TECHNIQUES IN CHOCOLATE

May 29, 2013


We were in the kitchen making chocolates. Each team was assigned a different chocolate to make. We started by selecting the chocolate mold we wanted to use to make our chocolates.  My team was assigned the Faun which is a Hazelnut Ganache Chocolate. As our formula made 56 candies, we selected 3 different molds to make the chocolates (each mold only having 24 candies).  



The process for making chocolates was first to temper the chocolate.  The formula called for dark chocolate. Each chocolate (dark, milk, and white) has a different tempering temperature.  For dark chocolate, we melted the chocolate on a low temperature (double boiler), warmed it to 118 degrees, and then used the seeding method to temper the chocolate down to 89 degrees. This involves adding small pieces of unmelted chocolate to the melted chocolate and stirred until you reach the tempered temperature (it is 2/3 melted chocolate to 1/3 unmelted chocolate ratio). 

Two lessons learned here regarding the chocolate for making chocolate confections:

1. The chocolate must be a very smooth consistency. If using the seeding method, make sure your seeds (the unmelted chocolate) are cut into small bits and added immediately after you reach 118 degrees to ensure they will get completely melted to a smooth texture.  We left the seeds whole as shown in this picture and did not add them all right away.  This results in us fishing out the unmelted seeds out of the chocolate and not having as smooth of texture as needed.

2. The best method to use for tempering chocolate for chocolate confections is the block method.  This is where an unmelted block of chocolate is added to the melted chocolate and stirred until it reaches the tempered temperature. This pretty much ensures a smooth texture and once you reach the tempered temperature, you just remove the remaining portion of the block. 

After our tempered chocolate was ready, we poured it into the mold.  Once each mold is filled we scrapped the excess chocolate off the top and sides of mold.  After waiting for a minute, we then dumped the chocolate out of the mold back into the bowl and then scraped the top off again while holding upside down. We then placed the mold upside down on a parchment paper.  This creates a thin lining of chocolate on the inside of the mold and creates a small ridge at the base where the chocolate sits on the parchment.   After this dried, we turn the mold over and scrapped any remaining chocolate off the top of the mold.   


The mold was ready for filling. We made the hazelnut ganache by melting milk chocolate and mixing in a hazelnut paste. As we need to use the tempered chocolate to complete the chocolates, we had to continue to keep the tempered chocolate in temper until we were ready to complete the chocolate molds. This is not allowing the chocolate to fall below 83 degrees or warming above 90 degrees. 
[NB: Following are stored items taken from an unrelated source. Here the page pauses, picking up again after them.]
Simulation summary

Calculations on the gas-phase ion-pair formation e⁻ + CuCl(SMe2) → CuCl⁻ + Me2S⁺ + e⁻ with r2SCAN-D4//ωB97X-D3(BJ) (remark: not checked against measurements) yield a thermodynamic threshold (T = 0 K) of 8.88 eV.

With PBE0-D3(BJ)//ωB97X-D3(BJ), we obtain for the fragmentation of an isolated RhCl(CO) molecule into RhCl⁻ and CO upon electron attachment (remark: not checked against measurements; a ground state's spin is unsure) a thermodynamic threshold (T = 0 K) of 0.58 eV.

Calculations on the gas-phase dissociative ionization e⁻ + Ta(NEtMe)3 → Ta(NEtMe)2⁺ (rearranged) + NEtMe + 2 e⁻ with B2GP-PLYP-D3(BJ)//ωB97X-D3(BJ) (remark: not checked against measurements; a ground state's spin is unsure) yield a thermodynamic threshold (T = 0 K) of 9.25 eV.

Calculations on the gas-phase dissociative ionization e⁻ + SnH2Et2 → SnH2Et + C2H5⁺ + 2 e⁻ with B2GP-PLYP-D3(BJ)//ωB97X-D3(BJ) (remark: not checked against measurements) yield a thermodynamic threshold (T = 0 K) of 10.79 eV.

Calculations on the gas-phase dissociative electron attachment e⁻ + InHEt → InH⁻ + C2H5 with r2SCAN-D4//ωB97X-D3(BJ) (remark: not checked against measurements) yield a thermodynamic threshold (T = 0 K) of 0.43 eV.

Calculations on the electron-induced cleavage of a free MoCl2(CO) molecule into neutral MoCl2, the CO⁺ fragment ion and 2 outgoing electrons with CCSD(T)//ωB97X-D3(BJ) (remark: not checked against measurements; a ground state's spin is unsure) yield a thermodynamic threshold (T = 0 K) of 14.97 eV.

Calculations on the MoF3⁺ + NH2 + 2e⁻ channel in electron ionization of gas-phase MoF3(NH2) with PBE0-D3(BJ)//ωB97X-D3(BJ) (remark: not checked against measurements) yield a thermodynamic threshold (T = 0 K) of 12.39 eV.

With B2GP-PLYP-D3(BJ)//ωB97X-D3(BJ), we obtain for the gas-phase ion-pair formation e⁻ + CH3CHF2 → CHF2CH2⁺ (rearranged) + H⁻ + e⁻ (parent molecule: 1,1-difluoroethane) (remark: not checked against measurements) a thermodynamic threshold (T = 0 K) of 11.43 eV.

With PBE0-D3(BJ)//ωB97X-D3(BJ), we obtain for the gas-phase dissociative ionization e⁻ + RuCp(allyl) → RuCp + allyl⁺ + 2 e⁻ (remark: not checked against measurements) a thermodynamic threshold (T = 0 K) of 11.99 eV.

With CCSD(T)//ωB97X-D3(BJ), we obtain for the electron-induced cleavage of a free CH3CF2CH3 molecule into neutral CH3CF2, the CH3⁺ fragment ion and 2 outgoing electrons (parent molecule: 2,2-difluoropropane) a thermodynamic threshold (T = 0 K) of 13.89 eV.

With ωB97M-V//ωB97X-D3(BJ), we obtain for the gas-phase ion-pair formation e⁻ + TiF(NH3) → TiF⁻ + NH3⁺ + e⁻ (remark: not checked against measurements; a ground state's spin is unsure) a thermodynamic threshold (T = 0 K) of 10.02 eV.

Calculations on H⁻ production by DEA to gas-phase SbHCl2 with SbCl2 as the neutral fragment with CCSD(T)//ωB97X-D3(BJ) (remark: not checked against measurements) yield a thermodynamic threshold (T = 0 K) of 1.89 eV.

Calculations on the gas-phase dissociative electron attachment e⁻ + FeCpCl → FeCl⁻ + Cp with ωB97M-V//ωB97X-D3(BJ) (remark: not checked against measurements) yield a thermodynamic threshold (T = 0 K) of 2.16 eV.

With CCSD(T)//ωB97X-D3(BJ), we obtain for the fragmentation of gaseous AlCl2(NC4H8) into AlCl2 and NC4H8⁻ upon electron capture (ligand: pyrrolidino) (remark: not checked against measurements) a thermodynamic threshold (T = 0 K) of 3.43 eV.

Calculations on the gas-phase dissociative electron attachment e⁻ + AlHEt2 → AlHEt + C2H5⁻ with B2GP-PLYP-D3(BJ)//ωB97X-D3(BJ) (remark: not checked against measurements) yield a thermodynamic threshold (T = 0 K) of 3.51 eV.

Calculations on the gas-phase dissociative electron attachment e⁻ + InCl2(NMe2) → InCl(NMe2)⁻ + Cl with r2SCAN-D4//ωB97X-D3(BJ) (remark: not checked against measurements) yield a thermodynamic threshold (T = 0 K) of 1.18 eV.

As soon as the chocolate hazelnut filling was cooled, we filled the chocolate molds by piping the filling into the chocolate lined molds up to 1/16 of the top of the mold.  Then waited for the filling to set.

  

After the filling was set we poured the tempered chocolate over the filled molds and then scrapped the excess chocolate off the mold.  


After the chocolate set, we scrapped the mold one last time to remove any excess chocolate on the mold. Then we turned the molds over on to a parchment tray.  We lifted the mold and hit it hard one time down on the tray and the chocolates fell out. The process for making chocolate candies was messy and by the end of the class, my arms were very tired from continually stirring chocolate. I basically  stirred and warmed chocolate for 4 hours with a few little breaks in between.